On Sun, Sep 06, 2015 at 11:01:39AM +0000, Peter Gutmann wrote:
Not to mention their plan to deprecate their extension API, which is the only thing still separating them from actually being Chrome. It looks like there could be a race between them naturally driving their market share to zero before the API-deprecation, or the API-deprecation forcing the issue.
IMHO they will kick the bucket as soon as google stop pouring money in them.
What we'd really need is a reboot of the project to take it back to its roots, removing layers and layers of accumulated bloat and "features" no-one wants, run by dedicated developers who actually listen to their users rather than doing whatever they think is trendy (mostly just cloning Chrome) and forcing it on their users. It'd be like Firefox rising anew from the ashes. They could call it, oh, I dunno, something like "Phoenix".

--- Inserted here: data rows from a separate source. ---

Relaxed structures: MgZrPdZn

In MgZrPdZn, every Zn atom was replaced by Al, Cu or Ga. Each began in the structure of MgZrPdZn, and the atoms and the lattice relaxed within its symmetry.

MgZrPdZn (F-43m), relaxed in rev-vdW-DF2 (VASP):
{"group": "F-43m", "cell": {"a": 6.514}, "sites": [["Mg", "4a", 0, 0, 0], ["Pd", "4c", 0.25, 0.25, 0.25], ["Zn", "4d", 0.25, 0.25, 0.75], ["Zr", "4b", 0, 0, 0.5]]}

MgZrPdZn (F-43m), relaxed in OFR2 (VASP):
{"group": "F-43m", "cell": {"a": 6.475}, "sites": [["Mg", "4a", 0, 0, 0], ["Pd", "4c", 0.25, 0.25, 0.25], ["Zn", "4d", 0.25, 0.25, 0.75], ["Zr", "4b", 0, 0, 0.5]]}

MgZrPdZn (F-43m), relaxed in MS2 (VASP):
{"group": "F-43m", "cell": {"a": 6.493}, "sites": [["Mg", "4a", 0, 0, 0], ["Pd", "4c", 0.25, 0.25, 0.25], ["Zn", "4d", 0.25, 0.25, 0.75], ["Zr", "4b", 0, 0, 0.5]]}

MgZrPdAl (F-43m), relaxed in PBEsol (our DFT code):
{"group": "F-43m", "cell": {"a": 6.547}, "sites": [["Al", "4d", 0.25, 0.25, 0.75], ["Mg", "4a", 0, 0, 0], ["Pd", "4c", 0.25, 0.25, 0.25], ["Zr", "4b", 0, 0, 0.5]]}

MgZrPdAl (F-43m), relaxed in rev-vdW-DF2 (VASP):
{"group": "F-43m", "cell": {"a": 6.583}, "sites": [["Al", "4d", 0.25, 0.25, 0.75], ["Mg", "4a", 0, 0, 0], ["Pd", "4c", 0.25, 0.25, 0.25], ["Zr", "4b", 0, 0, 0.5]]}

MgZrPdAl (F-43m), relaxed in OFR2 (VASP):
{"group": "F-43m", "cell": {"a": 6.548}, "sites": [["Al", "4d", 0.25, 0.25, 0.75], ["Mg", "4a", 0, 0, 0], ["Pd", "4c", 0.25, 0.25, 0.25], ["Zr", "4b", 0, 0, 0.5]]}

MgZrPdAl (F-43m), relaxed in MS2 (VASP):
{"group": "F-43m", "cell": {"a": 6.569}, "sites": [["Al", "4d", 0.25, 0.25, 0.75], ["Mg", "4a", 0, 0, 0], ["Pd", "4c", 0.25, 0.25, 0.25], ["Zr", "4b", 0, 0, 0.5]]}

MgZrPdCu (F-43m), relaxed in rev-vdW-DF2 (VASP):
{"group": "F-43m", "cell": {"a": 6.448}, "sites": [["Cu", "4d", 0.25, 0.25, 0.75], ["Mg", "4a", 0, 0, 0], ["Pd", "4c", 0.25, 0.25, 0.25], ["Zr", "4b", 0, 0, 0.5]]}

MgZrPdCu (F-43m), relaxed in OFR2 (VASP):
{"group": "F-43m", "cell": {"a": 6.409}, "sites": [["Cu", "4d", 0.25, 0.25, 0.75], ["Mg", "4a", 0, 0, 0], ["Pd", "4c", 0.25, 0.25, 0.25], ["Zr", "4b", 0, 0, 0.5]]}

MgZrPdCu (F-43m), relaxed in MS2 (VASP):
{"group": "F-43m", "cell": {"a": 6.422}, "sites": [["Cu", "4d", 0.25, 0.25, 0.75], ["Mg", "4a", 0, 0, 0], ["Pd", "4c", 0.25, 0.25, 0.25], ["Zr", "4b", 0, 0, 0.5]]}

MgZrPdGa (F-43m), relaxed in PBEsol (our DFT code):
{"group": "F-43m", "cell": {"a": 6.512}, "sites": [["Ga", "4d", 0.25, 0.25, 0.75], ["Mg", "4a", 0, 0, 0], ["Pd", "4c", 0.25, 0.25, 0.25], ["Zr", "4b", 0, 0, 0.5]]}

MgZrPdGa (F-43m), relaxed in rev-vdW-DF2 (VASP):
{"group": "F-43m", "cell": {"a": 6.551}, "sites": [["Ga", "4d", 0.25, 0.25, 0.75], ["Mg", "4a", 0, 0, 0], ["Pd", "4c", 0.25, 0.25, 0.25], ["Zr", "4b", 0, 0, 0.5]]}

MgZrPdGa (F-43m), relaxed in OFR2 (VASP):
{"group": "F-43m", "cell": {"a": 6.511}, "sites": [["Ga", "4d", 0.25, 0.25, 0.75], ["Mg", "4a", 0, 0, 0], ["Pd", "4c", 0.25, 0.25, 0.25], ["Zr", "4b", 0, 0, 0.5]]}

MgZrPdGa (F-43m), relaxed in MS2 (VASP):
{"group": "F-43m", "cell": {"a": 6.534}, "sites": [["Ga", "4d", 0.25, 0.25, 0.75], ["Mg", "4a", 0, 0, 0], ["Pd", "4c", 0.25, 0.25, 0.25], ["Zr", "4b", 0, 0, 0.5]]}

MgZrPdAl (F-43m), held on the lattice of MgZrPdZn, relaxed in r2SCAN (our DFT code):
{"group": "F-43m", "cell": {"a": 6.517}, "sites": [["Al", "4d", 0.25, 0.25, 0.75], ["Mg", "4a", 0, 0, 0], ["Pd", "4c", 0.25, 0.25, 0.25], ["Zr", "4b", 0, 0, 0.5]]}

MgZrPdAl (F-43m), held on the lattice of MgZrPdZn, relaxed in PBEsol (our DFT code):
{"group": "F-43m", "cell": {"a": 6.472}, "sites": [["Al", "4d", 0.25, 0.25, 0.75], ["Mg", "4a", 0, 0, 0], ["Pd", "4c", 0.25, 0.25, 0.25], ["Zr", "4b", 0, 0, 0.5]]}

MgZrPdAl (F-43m), held on the lattice of MgZrPdZn, relaxed in rev-vdW-DF2 (VASP):
{"group": "F-43m", "cell": {"a": 6.514}, "sites": [["Al", "4d", 0.25, 0.25, 0.75], ["Mg", "4a", 0, 0, 0], ["Pd", "4c", 0.25, 0.25, 0.25], ["Zr", "4b", 0, 0, 0.5]]}

MgZrPdAl (F-43m), held on the lattice of MgZrPdZn, relaxed in OFR2 (VASP):
{"group": "F-43m", "cell": {"a": 6.475}, "sites": [["Al", "4d", 0.25, 0.25, 0.75], ["Mg", "4a", 0, 0, 0], ["Pd", "4c", 0.25, 0.25, 0.25], ["Zr", "4b", 0, 0, 0.5]]}

MgZrPdAl (F-43m), held on the lattice of MgZrPdZn, relaxed in MS2 (VASP):
{"group": "F-43m", "cell": {"a": 6.493}, "sites": [["Al", "4d", 0.25, 0.25, 0.75], ["Mg", "4a", 0, 0, 0], ["Pd", "4c", 0.25, 0.25, 0.25], ["Zr", "4b", 0, 0, 0.5]]}

Relaxed structures: Pmmn CuTe(001) on Pa-3 FeS2(100)

7 cells of CuTe(001) on 3 of FeS2(100), with [2-10] along [011]; the film is strained by +1.3% and −3.5% in the plane and +1.2% along its normal. The learned potential PET-MAD placed the film on the substrate, for up to three pairs of terminations. DFT then relaxed up to 6 Å on each side of the interface, with the rest of the substrate held and the rest of the film rigid, and the same atoms of each slab alone.

The interface (28 Cu, 54 Fe, 108 S and 28 Te atoms), relaxed in r2SCAN+rVV10:
218
Lattice="5.3892 5.3892 0 -10.7784 5.3892 0 0 0 50.4" pbc="T T F"
S -0.646 2.061 6.893
S -7.442 4.755 6.897
S -2.053 4.755 6.897
S 3.337 4.755 6.897
S -6.035 7.45 6.893
S -0.646 7.45 6.893
Fe -0.049 0.066 7.613
Fe -2.644 2.758 7.614
Fe 2.745 2.758 7.614
Fe -5.438 5.455 7.613
Fe -0.049 5.455 7.613
Fe -2.644 8.147 7.614
S -4.759 3.357 8.031
S 0.63 3.357 8.031
S -8.715 6.05 8.033
S -3.325 6.05 8.033
S 2.064 6.05 8.033
S -4.759 8.746 8.031
S -0.619 0.629 9.565
S -2.073 3.322 9.565
S 3.316 3.322 9.565
S -6.009 6.018 9.565
S -0.619 6.018 9.565
S -2.073 8.711 9.565
Fe -0.005 2.689 10.176
Fe -8.074 5.382 10.178
Fe -2.685 5.382 10.178
Fe 2.704 5.382 10.178
Fe -5.394 8.078 10.176
Fe -0.005 8.078 10.176
S -3.321 2.064 10.792
S -4.76 4.759 10.793
S 0.629 4.759 10.793
S -8.711 7.453 10.792
S -3.321 7.453 10.792
S -4.76 10.148 10.793
S -0.619 2.075 12.237
S -7.465 4.77 12.237
S -2.076 4.77 12.237
S 3.314 4.77 12.237
S -6.008 7.465 12.237
S -0.619 7.465 12.237
Fe 0 0 12.856
Fe -2.695 2.695 12.856
Fe 2.695 2.695 12.856
Fe -5.389 5.389 12.856
Fe 0 5.389 12.856
Fe -2.695 8.084 12.856
S -4.77 3.314 13.475
S 0.619 3.314 13.475
S -8.703 6.008 13.475
S -3.314 6.008 13.475
S 2.075 6.008 13.475
S -4.77 8.703 13.475
S -0.619 0.619 14.931
S -2.075 3.314 14.931
S 3.314 3.314 14.931
S -6.008 6.008 14.931
S -0.619 6.008 14.931
S -2.075 8.703 14.931
Fe -5.389 2.695 15.55
Fe 0 2.695 15.55
Fe -8.084 5.389 15.55
Fe -2.695 5.389 15.55
Fe 2.695 5.389 15.55
Fe -5.389 8.084 15.55
S -3.314 2.075 16.169
S 2.075 2.075 16.169
S -4.77 4.77 16.169
S 0.619 4.77 16.169
S -3.314 7.465 16.169
S -4.77 10.159 16.169
S -0.619 2.075 17.626
S -7.465 4.77 17.626
S -2.076 4.77 17.626
S 3.314 4.77 17.626
S -6.008 7.465 17.626
S -0.619 7.465 17.626
Fe 0 0 18.245
Fe -2.695 2.695 18.245
Fe 2.695 2.695 18.245
Fe -5.389 5.389 18.245
Fe 0 5.389 18.245
Fe -2.695 8.084 18.245
S -4.77 3.314 18.864
S 0.619 3.314 18.864
S -8.703 6.008 18.864
S -3.314 6.008 18.864
S 2.075 6.008 18.864
S -4.77 8.703 18.864
S -0.619 0.619 20.32
S -2.075 3.314 20.32
S 3.314 3.314 20.32
S -6.008 6.008 20.32
S -0.619 6.008 20.32
S -2.075 8.703 20.32
Fe -5.389 2.695 20.939
Fe 0 2.695 20.939
Fe -8.084 5.389 20.939
Fe -2.695 5.389 20.939
Fe 2.695 5.389 20.939
Fe -5.389 8.084 20.939
S -3.314 2.075 21.559
S 2.075 2.075 21.559
S -4.77 4.77 21.559
S 0.619 4.77 21.559
S -3.314 7.465 21.559
S -4.77 10.159 21.559
S -0.619 2.075 23.015
S -7.465 4.77 23.015
S -2.076 4.77 23.015
S 3.314 4.77 23.015
S -6.008 7.465 23.015
S -0.619 7.465 23.015
Fe 0 0 23.634
Fe -2.695 2.695 23.634
Fe 2.695 2.695 23.634
Fe -5.389 5.389 23.634
Fe 0 5.389 23.634
Fe -2.695 8.084 23.634
S -4.77 3.314 24.253
S 0.619 3.314 24.253
S -8.703 6.008 24.253
S -3.314 6.008 24.253
S 2.075 6.008 24.253
S -4.77 8.703 24.253
S -0.624 0.62 25.696
S -2.071 3.315 25.697
S -6.013 6.01 25.701
S -0.625 6.011 25.698
S -7.458 8.704 25.697
S -2.069 8.706 25.7
Fe -0.003 2.689 26.315
Fe -8.084 5.386 26.325
Fe -2.693 5.385 26.323
Fe 2.695 5.385 26.322
Fe -5.387 8.082 26.327
Fe 0.001 8.08 26.327
S -3.321 2.063 26.937
S -4.767 4.76 26.938
S 0.623 4.759 26.929
S -8.705 7.453 26.932
S -3.315 7.457 26.937
S -4.764 10.149 26.936
S -0.632 2.033 28.433
S 3.329 4.729 28.448
S -7.454 4.735 28.464
S -2.066 4.728 28.452
S -6.014 7.43 28.464
S -0.626 7.426 28.463
Fe -2.735 2.63 28.914
Fe -5.348 5.329 28.915
Fe 0.044 5.323 28.907
Fe -8.123 8.023 28.908
Fe -2.734 8.024 28.917
Fe -5.346 10.722 28.915
S 0.656 3.338 29.555
S -4.744 3.352 29.612
S 2.06 6.031 29.601
S -8.745 6.057 29.591
S -3.361 6.051 29.572
S -4.718 8.748 29.596
Te -0.314 0.832 32.589
Te -7.043 5.373 32.581
Te -6.546 8.517 32.595
Te -2.503 7.717 32.663
Te 0.451 3.951 32.813
Te -3.199 4.588 32.764
Te 1.241 6.977 32.792
Cu -9.092 5.822 34.16
Cu -4.532 8.066 34.198
Cu -5.183 5.063 34.342
Cu -2.164 1.189 34.382
Cu 2.418 3.471 34.384
Cu -0.668 7.35 34.457
Cu -1.398 4.261 34.554
Cu -7.534 3.957 34.813
Cu -6.819 6.908 34.798
Cu -6.019 10.032 34.779
Cu 0.126 2.28 34.915
Cu -2.938 6.215 34.936
Cu -3.723 3.084 34.993
Cu 0.924 5.457 35.009
Te -4.105 9.647 36.432
Te -4.899 6.643 36.524
Te -8.697 7.29 36.527
Te -1.767 2.672 36.635
Te -5.67 3.565 36.584
Te 2.891 4.973 36.571
Te -1.037 5.844 36.657
Te -0.245 0.801 39.871
Te 0.524 3.88 39.871
Te -3.325 4.65 39.871
Te -7.174 5.42 39.871
Te 1.294 6.96 39.871
Te -2.555 7.73 39.871
Te -6.404 8.5 39.871
Cu -2.168 1.197 41.547
Cu 2.451 3.506 41.547
Cu -1.398 4.276 41.547
Cu -5.248 5.046 41.547
Cu -9.097 5.816 41.547
Cu -0.628 7.356 41.547
Cu -4.478 8.126 41.547
Cu 0.135 2.346 42.071
Cu -3.714 3.116 42.071
Cu -7.563 3.886 42.071
Cu 0.905 5.426 42.071
Cu -2.944 6.196 42.071
Cu -6.793 6.966 42.071
Cu -6.024 10.045 42.071
Te -1.789 2.727 43.754
Te -5.638 3.496 43.754
Te 2.83 5.036 43.754
Te -1.019 5.806 43.754
Te -4.869 6.576 43.754
Te -8.718 7.346 43.754
Te -4.099 9.656 43.754

The strained slab of Pmmn CuTe(001) alone (28 Cu and 28 Te atoms), relaxed in r2SCAN+rVV10:
56
Lattice="5.3892 5.3892 0 -10.7784 5.3892 0 0 0 24" pbc="T T F"
Te -0.243 0.784 6.502
Te 0.527 3.861 6.506
Te -3.322 4.633 6.506
Te -7.171 5.404 6.505
Te 1.293 6.942 6.503
Te -2.554 7.708 6.505
Te -6.403 8.478 6.506
Cu -2.171 1.163 8.179
Cu 2.453 3.485 8.182
Cu -1.397 4.245 8.182
Cu -5.249 5.012 8.183
Cu -9.099 5.777 8.181
Cu -0.628 7.333 8.184
Cu -4.475 8.106 8.182
Cu 0.14 2.313 8.71
Cu -3.707 3.088 8.713
Cu -7.556 3.862 8.715
Cu 0.911 5.409 8.713
Cu -2.939 6.173 8.712
Cu -6.788 6.942 8.71
Cu -6.017 10.027 8.714
Te -1.78 2.709 10.379
Te -5.63 3.479 10.382
Te 2.833 5.014 10.381
Te -1.017 5.784 10.379
Te -4.865 6.557 10.377
Te -8.711 7.328 10.376
Te -4.093 9.635 10.383
Te -0.244 0.785 13.574
Te 0.526 3.865 13.574
Te -3.323 4.634 13.574
Te -7.173 5.404 13.574
Te 1.296 6.944 13.574
Te -2.553 7.714 13.574
Te -6.403 8.484 13.574
Cu -2.166 1.181 15.25
Cu 2.453 3.491 15.25
Cu -1.396 4.261 15.25
Cu -5.246 5.03 15.25
Cu -9.095 5.8 15.25
Cu -0.626 7.34 15.25
Cu -4.476 8.11 15.25
Cu 0.137 2.331 15.774
Cu -3.712 3.1 15.774
Cu -7.562 3.87 15.774
Cu 0.907 5.41 15.774
Cu -2.942 6.18 15.774
Cu -6.792 6.95 15.774
Cu -6.022 10.03 15.774
Te -1.787 2.711 17.457
Te -5.637 3.481 17.457
Te 2.832 5.021 17.457
Te -1.017 5.79 17.457
Te -4.867 6.56 17.457
Te -8.716 7.33 17.457
Te -4.097 9.64 17.457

Back to the roots? According to quote: "Roots are the branches down in the earth. Branches are roots in the air -- Stray Birds". If you want the roots, consider spamming Brendan Eich, he has ideas about "expanding JS", which I won't comment. If you ask me, starting from zero is better. Likely, this will require nontrivial amounts of money.
From experience, older mozilla code contained dereferencing NULL on purpose, which can only compete with certain openssl's construct I don't quite remember well ATM (it was even funnier).